**Task prompt:**
Using the farewell message from a departing admin, explain in one to three sentences why the writer is not sure of having done their part as an admin.

**Document passage:**
[Start of section]
I've decided to quit the project. I'm not doing this out of anger or resentment, though I do have a bit of both. This has been long thought out and planned for over a year. I've lost interest in the project, mostly in being an admin. I don't feel I can turn in the admin hat without the issues I was involved in as an admin not haunting me and paying me special visits. I'd rather just call it a day completely. I love this project, I love it's idea, and I love it's spirit. Thank you all for being great friends and sharing a great ideal. For the most part, my experience on this has been very positive.
I don't know that I've achieved much of anything lasting here. Many of my contributions could be described as a MMORPG style participation. I was active in ANI and AN, enforcing discretionary sanctions, closing RFCs, ect. I spent some time closing AFDs, doing CSDs, patrolling UAA, but none of that lasted longer than six months. At my RfA I said I'd fight deletion and UAA backlogs and I don't think I did any of that well. I lost stamina early. I haven't been an admin in anything other than name for a very long time. I average perhaps five tool actions per month for over a year with the exception of a hour here and there of "I'm going to try to make a difference today" in some backlog. So, as an admin, I'm not sure I did my part. Perhaps my biggest achievement as an admin is in finding other potential candidates to encourage to run. I'm happy that those people were successful and I'm sorry for what the hell I've encouraged them to volunteer for.
[End of section]
**Excerpted data:**
[Start of section]
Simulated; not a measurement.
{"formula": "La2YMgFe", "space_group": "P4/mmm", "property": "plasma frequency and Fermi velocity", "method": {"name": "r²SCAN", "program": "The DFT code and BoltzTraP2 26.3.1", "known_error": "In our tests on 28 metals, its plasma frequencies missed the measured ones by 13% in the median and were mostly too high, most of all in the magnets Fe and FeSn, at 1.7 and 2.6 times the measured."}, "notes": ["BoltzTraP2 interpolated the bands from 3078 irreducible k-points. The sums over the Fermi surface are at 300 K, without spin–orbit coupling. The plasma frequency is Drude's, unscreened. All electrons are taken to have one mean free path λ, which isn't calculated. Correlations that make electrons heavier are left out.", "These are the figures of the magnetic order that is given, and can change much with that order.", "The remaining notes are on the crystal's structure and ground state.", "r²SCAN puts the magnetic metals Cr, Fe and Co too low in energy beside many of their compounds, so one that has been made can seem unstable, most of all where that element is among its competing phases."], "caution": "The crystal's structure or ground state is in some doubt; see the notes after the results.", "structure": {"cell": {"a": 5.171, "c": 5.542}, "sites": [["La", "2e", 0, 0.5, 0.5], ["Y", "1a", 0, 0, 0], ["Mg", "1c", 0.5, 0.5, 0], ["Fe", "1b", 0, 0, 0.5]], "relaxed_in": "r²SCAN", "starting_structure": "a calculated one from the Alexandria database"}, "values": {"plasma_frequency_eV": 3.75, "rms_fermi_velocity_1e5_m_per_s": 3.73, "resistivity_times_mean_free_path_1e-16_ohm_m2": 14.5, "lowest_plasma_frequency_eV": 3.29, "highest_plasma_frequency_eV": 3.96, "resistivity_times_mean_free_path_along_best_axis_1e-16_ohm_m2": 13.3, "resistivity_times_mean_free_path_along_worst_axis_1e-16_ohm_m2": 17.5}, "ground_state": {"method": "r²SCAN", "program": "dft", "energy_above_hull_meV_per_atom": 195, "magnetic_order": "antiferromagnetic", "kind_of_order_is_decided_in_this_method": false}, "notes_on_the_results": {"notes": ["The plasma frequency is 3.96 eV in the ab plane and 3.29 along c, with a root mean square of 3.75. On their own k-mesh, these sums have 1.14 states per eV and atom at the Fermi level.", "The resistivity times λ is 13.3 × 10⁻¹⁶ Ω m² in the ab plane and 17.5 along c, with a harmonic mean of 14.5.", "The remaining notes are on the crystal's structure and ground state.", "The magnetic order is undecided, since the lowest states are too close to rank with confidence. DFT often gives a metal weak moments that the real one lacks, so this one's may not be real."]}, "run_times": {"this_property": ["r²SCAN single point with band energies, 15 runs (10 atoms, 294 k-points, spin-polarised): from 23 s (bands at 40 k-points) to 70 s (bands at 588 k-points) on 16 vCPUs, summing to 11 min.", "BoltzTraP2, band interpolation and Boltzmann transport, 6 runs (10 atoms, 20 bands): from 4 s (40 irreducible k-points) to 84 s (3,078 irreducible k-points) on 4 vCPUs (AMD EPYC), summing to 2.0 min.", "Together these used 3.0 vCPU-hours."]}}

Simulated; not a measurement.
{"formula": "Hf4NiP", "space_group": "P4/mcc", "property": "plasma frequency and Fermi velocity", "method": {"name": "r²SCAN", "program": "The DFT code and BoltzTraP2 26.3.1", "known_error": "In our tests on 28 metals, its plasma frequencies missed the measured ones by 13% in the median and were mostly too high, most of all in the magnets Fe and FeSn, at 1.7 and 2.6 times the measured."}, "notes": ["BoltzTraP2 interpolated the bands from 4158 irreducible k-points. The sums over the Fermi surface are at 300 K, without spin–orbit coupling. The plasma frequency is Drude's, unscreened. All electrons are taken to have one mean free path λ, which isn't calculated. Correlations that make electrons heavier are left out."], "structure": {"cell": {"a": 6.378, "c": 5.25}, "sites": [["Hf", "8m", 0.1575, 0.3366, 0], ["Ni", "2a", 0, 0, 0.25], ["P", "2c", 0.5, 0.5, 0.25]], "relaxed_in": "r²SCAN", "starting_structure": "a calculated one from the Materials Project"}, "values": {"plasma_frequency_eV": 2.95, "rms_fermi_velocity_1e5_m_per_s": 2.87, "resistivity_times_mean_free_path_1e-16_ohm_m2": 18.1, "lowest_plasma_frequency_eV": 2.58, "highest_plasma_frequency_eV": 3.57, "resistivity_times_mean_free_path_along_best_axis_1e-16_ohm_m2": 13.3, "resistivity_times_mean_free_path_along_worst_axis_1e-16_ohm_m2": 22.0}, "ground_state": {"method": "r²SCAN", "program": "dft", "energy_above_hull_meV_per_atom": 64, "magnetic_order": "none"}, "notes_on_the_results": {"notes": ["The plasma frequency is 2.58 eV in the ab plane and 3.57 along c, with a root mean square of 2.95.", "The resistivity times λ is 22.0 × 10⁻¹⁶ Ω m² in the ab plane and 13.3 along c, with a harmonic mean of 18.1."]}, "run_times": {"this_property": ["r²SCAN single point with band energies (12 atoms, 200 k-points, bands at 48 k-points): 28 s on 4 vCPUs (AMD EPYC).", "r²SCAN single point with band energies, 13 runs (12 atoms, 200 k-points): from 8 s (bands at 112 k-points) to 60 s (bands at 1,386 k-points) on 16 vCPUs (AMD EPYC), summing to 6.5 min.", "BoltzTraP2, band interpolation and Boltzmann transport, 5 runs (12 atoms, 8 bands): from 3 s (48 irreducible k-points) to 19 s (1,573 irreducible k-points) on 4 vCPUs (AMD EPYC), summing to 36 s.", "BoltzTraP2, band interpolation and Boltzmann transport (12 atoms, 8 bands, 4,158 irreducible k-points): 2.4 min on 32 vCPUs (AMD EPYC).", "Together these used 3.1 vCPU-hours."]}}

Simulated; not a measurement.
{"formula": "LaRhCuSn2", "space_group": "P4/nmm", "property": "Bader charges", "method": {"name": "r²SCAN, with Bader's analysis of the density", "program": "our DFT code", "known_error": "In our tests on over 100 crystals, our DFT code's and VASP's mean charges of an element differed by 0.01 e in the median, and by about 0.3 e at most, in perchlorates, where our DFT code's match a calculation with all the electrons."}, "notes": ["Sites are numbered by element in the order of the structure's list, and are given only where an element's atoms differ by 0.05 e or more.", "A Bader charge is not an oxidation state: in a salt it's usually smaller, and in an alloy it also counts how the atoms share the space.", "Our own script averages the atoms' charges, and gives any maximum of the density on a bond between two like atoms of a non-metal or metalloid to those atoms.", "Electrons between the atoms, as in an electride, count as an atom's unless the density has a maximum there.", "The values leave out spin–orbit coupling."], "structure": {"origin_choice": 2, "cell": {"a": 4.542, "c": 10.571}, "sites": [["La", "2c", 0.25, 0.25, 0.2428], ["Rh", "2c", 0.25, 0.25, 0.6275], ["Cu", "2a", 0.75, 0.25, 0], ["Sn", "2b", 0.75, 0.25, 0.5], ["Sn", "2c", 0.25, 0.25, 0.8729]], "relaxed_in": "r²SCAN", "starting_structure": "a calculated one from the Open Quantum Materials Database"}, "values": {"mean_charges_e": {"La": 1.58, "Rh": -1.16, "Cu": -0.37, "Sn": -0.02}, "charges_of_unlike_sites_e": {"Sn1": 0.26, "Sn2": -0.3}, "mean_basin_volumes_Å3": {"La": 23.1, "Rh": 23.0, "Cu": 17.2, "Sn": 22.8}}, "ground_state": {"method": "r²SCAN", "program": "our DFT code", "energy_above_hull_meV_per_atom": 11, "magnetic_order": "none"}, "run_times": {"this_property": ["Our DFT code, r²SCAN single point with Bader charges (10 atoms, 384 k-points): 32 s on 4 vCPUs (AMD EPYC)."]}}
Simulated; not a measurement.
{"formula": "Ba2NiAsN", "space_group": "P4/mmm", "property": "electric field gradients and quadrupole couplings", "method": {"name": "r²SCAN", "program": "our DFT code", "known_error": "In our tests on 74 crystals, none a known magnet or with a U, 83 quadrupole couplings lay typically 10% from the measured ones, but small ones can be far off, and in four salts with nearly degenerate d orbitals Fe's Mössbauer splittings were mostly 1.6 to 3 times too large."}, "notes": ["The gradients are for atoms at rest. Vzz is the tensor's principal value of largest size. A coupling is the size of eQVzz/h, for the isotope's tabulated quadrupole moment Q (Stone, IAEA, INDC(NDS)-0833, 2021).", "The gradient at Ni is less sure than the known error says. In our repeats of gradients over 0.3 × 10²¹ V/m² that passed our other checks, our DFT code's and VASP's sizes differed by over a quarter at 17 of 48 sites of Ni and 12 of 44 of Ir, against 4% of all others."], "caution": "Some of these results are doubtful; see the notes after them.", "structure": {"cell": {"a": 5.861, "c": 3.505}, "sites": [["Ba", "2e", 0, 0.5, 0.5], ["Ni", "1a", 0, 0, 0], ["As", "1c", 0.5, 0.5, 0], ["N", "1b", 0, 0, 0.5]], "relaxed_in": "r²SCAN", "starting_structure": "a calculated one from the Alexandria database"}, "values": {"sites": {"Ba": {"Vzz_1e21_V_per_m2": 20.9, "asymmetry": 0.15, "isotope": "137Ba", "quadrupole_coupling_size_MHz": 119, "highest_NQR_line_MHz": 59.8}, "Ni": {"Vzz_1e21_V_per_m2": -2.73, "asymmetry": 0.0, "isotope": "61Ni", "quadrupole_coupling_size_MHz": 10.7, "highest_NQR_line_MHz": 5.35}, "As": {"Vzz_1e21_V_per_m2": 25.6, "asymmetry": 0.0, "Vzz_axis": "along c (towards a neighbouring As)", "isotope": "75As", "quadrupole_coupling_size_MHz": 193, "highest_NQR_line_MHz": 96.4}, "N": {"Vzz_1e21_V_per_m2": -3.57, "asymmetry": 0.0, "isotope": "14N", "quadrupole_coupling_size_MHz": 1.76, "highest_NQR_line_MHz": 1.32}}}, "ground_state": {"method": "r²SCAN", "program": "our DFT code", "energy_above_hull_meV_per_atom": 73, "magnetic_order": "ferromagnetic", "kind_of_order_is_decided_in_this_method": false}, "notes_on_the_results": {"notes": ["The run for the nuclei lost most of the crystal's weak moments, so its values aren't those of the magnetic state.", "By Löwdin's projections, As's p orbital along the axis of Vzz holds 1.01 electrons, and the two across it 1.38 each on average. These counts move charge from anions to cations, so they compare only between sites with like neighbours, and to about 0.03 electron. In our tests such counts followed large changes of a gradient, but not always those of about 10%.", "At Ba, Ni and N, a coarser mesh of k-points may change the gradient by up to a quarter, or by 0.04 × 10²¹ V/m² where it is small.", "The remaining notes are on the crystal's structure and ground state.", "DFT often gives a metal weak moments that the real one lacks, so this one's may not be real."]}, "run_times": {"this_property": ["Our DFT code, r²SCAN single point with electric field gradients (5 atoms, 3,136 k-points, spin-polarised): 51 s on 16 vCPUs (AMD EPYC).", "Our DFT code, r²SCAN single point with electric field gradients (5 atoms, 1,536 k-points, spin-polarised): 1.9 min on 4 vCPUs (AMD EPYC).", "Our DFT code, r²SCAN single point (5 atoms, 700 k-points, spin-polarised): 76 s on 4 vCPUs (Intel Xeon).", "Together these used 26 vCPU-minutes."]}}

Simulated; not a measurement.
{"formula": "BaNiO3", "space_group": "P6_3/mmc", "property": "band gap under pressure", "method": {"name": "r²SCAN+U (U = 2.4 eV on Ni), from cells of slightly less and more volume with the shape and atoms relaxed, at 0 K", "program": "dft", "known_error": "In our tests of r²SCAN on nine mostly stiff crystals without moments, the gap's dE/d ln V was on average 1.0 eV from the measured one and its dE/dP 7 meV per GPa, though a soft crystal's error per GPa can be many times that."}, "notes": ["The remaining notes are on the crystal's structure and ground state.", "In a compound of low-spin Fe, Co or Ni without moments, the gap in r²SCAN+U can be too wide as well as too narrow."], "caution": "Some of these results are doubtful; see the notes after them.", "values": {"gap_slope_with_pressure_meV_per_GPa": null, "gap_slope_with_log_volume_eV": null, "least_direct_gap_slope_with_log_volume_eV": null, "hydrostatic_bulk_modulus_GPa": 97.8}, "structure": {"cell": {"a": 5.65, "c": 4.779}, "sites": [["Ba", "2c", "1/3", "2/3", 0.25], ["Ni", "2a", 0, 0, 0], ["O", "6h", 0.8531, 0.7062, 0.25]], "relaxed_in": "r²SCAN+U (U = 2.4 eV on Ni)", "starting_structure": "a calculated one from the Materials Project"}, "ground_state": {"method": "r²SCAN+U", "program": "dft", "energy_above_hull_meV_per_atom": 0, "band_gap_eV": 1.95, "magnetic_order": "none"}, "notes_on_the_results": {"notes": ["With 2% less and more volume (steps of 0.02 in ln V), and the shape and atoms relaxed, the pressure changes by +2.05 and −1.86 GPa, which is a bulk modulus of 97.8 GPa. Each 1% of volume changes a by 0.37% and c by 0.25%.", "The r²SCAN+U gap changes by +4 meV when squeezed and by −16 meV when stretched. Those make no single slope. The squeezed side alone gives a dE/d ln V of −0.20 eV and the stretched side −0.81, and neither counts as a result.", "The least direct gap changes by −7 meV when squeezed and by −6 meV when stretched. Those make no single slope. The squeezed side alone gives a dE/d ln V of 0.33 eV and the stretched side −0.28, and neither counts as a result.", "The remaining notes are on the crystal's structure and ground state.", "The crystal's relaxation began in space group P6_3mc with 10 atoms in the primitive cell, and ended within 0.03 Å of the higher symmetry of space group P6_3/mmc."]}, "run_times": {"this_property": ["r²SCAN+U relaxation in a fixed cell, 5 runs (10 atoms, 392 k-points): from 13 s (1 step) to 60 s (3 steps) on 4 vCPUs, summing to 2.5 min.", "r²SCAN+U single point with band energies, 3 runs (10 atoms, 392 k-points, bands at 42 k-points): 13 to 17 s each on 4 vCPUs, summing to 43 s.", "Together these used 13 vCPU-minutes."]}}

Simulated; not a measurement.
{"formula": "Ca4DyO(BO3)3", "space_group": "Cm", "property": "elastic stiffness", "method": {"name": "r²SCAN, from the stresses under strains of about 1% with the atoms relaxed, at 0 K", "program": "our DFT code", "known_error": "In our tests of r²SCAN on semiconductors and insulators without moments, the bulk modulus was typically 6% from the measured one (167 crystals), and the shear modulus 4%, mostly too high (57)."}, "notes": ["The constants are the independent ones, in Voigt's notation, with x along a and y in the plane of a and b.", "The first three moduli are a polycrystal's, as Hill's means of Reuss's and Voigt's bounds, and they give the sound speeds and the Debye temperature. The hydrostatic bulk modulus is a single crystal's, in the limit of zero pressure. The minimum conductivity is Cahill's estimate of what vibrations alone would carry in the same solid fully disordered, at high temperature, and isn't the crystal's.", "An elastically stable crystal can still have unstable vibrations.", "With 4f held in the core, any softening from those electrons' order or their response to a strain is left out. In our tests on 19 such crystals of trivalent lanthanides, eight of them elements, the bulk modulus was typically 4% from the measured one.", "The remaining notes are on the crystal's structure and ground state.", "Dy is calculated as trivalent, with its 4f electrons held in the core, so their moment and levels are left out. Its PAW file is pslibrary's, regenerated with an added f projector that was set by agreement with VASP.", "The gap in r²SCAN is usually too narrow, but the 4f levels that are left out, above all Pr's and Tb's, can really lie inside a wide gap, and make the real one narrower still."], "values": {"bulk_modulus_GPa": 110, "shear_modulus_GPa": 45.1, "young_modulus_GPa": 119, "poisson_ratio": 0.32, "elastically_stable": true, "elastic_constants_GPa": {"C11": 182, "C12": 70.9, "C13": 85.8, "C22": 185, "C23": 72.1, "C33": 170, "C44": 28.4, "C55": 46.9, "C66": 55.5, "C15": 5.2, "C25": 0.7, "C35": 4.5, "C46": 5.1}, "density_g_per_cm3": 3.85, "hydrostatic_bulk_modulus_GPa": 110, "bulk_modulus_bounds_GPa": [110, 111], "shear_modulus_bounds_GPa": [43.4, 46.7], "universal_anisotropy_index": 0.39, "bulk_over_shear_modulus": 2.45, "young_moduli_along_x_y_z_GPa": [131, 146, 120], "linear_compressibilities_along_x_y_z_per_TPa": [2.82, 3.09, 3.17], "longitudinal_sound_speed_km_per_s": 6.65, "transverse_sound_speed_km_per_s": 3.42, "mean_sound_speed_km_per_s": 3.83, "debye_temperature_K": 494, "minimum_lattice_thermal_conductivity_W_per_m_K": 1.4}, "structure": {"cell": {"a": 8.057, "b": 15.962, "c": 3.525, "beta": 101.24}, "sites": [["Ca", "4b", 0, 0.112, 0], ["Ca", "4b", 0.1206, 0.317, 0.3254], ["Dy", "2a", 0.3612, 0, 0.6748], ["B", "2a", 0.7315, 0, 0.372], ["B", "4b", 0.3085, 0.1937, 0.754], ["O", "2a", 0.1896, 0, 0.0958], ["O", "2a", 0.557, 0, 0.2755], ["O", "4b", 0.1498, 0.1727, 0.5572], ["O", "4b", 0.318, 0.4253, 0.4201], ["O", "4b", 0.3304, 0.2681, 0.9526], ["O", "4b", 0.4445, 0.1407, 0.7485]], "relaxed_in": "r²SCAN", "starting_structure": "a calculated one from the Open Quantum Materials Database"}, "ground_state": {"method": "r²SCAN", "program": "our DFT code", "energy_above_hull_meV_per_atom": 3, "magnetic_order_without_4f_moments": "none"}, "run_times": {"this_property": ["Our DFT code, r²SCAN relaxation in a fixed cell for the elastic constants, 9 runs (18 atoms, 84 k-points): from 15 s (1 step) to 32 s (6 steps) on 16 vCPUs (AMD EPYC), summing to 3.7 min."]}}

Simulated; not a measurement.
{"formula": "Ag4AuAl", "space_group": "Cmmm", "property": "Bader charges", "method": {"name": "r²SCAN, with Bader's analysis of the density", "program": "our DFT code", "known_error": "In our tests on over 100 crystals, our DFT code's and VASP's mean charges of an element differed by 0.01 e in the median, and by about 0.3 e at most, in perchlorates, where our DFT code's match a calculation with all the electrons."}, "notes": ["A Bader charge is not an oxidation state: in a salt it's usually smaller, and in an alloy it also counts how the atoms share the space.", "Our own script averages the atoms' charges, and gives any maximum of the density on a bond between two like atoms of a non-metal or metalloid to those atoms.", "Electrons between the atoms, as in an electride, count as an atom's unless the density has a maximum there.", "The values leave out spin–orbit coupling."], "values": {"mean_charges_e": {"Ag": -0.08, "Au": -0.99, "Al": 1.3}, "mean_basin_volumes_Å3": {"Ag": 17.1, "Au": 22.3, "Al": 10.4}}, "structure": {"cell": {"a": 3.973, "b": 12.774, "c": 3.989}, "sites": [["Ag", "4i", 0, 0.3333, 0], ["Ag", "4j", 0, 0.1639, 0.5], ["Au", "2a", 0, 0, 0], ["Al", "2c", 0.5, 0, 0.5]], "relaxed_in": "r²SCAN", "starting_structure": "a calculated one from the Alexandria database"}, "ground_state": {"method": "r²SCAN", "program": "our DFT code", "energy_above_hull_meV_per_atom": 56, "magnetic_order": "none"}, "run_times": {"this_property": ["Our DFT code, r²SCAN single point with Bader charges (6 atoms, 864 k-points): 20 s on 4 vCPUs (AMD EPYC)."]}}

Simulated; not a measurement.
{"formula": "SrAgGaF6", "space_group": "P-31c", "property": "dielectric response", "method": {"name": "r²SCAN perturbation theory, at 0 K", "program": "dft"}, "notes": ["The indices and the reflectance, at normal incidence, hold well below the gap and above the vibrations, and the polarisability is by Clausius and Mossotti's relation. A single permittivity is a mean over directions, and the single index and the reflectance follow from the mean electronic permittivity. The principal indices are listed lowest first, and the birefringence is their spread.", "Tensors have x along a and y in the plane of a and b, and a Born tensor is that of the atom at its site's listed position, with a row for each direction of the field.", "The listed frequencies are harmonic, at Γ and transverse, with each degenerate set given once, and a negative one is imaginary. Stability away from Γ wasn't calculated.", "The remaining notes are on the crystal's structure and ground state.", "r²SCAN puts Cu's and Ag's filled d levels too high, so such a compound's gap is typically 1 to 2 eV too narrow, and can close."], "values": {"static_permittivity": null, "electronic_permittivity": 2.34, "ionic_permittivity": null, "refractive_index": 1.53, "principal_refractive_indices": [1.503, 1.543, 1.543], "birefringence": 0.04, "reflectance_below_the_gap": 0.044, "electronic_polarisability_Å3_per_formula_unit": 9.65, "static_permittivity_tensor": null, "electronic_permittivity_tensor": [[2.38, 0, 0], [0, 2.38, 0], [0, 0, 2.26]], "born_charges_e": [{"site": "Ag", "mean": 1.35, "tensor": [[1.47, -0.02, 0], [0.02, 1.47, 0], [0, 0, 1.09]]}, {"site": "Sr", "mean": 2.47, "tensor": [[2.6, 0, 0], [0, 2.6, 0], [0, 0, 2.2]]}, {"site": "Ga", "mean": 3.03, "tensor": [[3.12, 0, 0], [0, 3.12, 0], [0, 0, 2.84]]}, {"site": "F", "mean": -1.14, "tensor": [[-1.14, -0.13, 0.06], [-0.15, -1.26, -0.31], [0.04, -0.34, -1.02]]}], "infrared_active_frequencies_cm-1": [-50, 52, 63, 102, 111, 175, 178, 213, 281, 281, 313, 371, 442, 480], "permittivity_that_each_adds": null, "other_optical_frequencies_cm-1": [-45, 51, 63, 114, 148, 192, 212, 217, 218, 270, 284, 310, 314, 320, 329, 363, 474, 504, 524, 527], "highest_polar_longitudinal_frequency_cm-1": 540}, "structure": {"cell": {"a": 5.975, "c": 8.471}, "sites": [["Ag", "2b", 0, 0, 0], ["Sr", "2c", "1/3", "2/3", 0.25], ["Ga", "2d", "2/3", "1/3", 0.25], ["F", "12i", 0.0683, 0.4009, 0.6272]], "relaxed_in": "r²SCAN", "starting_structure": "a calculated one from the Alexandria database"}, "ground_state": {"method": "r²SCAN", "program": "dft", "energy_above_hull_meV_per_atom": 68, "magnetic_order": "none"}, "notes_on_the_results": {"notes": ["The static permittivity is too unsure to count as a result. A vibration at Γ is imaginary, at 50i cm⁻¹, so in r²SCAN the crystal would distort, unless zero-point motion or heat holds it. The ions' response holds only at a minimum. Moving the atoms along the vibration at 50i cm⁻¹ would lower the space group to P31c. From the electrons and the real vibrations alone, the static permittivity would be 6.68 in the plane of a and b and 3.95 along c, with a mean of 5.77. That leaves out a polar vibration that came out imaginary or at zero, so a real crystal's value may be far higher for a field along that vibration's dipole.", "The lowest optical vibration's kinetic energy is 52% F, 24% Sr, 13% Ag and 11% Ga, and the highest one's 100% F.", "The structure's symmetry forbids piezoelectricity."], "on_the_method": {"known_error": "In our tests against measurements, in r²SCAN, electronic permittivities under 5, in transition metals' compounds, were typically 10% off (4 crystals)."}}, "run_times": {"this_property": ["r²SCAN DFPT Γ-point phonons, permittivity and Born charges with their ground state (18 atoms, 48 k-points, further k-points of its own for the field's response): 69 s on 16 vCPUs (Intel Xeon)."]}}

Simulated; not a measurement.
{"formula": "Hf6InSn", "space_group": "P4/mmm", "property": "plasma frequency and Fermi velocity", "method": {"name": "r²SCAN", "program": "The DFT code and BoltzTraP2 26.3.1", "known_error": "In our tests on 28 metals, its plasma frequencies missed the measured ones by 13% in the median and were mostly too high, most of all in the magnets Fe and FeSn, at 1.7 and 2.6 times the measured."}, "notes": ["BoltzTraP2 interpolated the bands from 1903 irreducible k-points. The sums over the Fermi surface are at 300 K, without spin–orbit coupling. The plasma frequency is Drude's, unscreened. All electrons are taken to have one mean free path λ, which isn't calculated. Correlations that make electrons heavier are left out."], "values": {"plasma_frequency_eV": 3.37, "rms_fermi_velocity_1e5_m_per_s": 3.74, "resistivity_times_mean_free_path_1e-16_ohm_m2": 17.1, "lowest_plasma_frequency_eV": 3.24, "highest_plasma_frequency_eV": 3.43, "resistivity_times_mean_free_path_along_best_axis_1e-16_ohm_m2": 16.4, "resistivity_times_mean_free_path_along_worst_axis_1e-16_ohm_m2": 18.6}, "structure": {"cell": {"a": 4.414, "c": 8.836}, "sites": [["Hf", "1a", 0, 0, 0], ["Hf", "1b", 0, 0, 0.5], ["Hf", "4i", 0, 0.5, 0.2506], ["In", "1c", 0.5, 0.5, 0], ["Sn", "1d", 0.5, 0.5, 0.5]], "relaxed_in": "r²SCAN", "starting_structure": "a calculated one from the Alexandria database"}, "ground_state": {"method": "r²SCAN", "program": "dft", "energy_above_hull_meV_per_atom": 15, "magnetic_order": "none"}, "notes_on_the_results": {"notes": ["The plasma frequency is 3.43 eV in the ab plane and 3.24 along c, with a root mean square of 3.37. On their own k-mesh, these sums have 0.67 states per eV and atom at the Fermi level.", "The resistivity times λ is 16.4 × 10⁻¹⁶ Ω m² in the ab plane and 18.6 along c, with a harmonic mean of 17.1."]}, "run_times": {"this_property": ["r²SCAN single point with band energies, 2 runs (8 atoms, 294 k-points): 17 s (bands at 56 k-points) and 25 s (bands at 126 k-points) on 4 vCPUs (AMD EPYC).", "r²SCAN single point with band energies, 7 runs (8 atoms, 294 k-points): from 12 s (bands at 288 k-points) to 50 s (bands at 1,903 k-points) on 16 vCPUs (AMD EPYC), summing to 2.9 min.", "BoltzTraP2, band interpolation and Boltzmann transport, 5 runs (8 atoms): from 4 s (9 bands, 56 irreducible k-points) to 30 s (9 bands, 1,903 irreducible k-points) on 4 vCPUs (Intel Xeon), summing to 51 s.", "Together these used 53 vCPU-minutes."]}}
[End of section]
**Expected output:**
The writer promised at their RfA to fight deletion and UAA backlogs but doesn't think they did any of that well, and they lost stamina early. They have been an admin in name only for a very long time, averaging perhaps five tool actions per month for over a year, apart from an occasional hour spent on some backlog.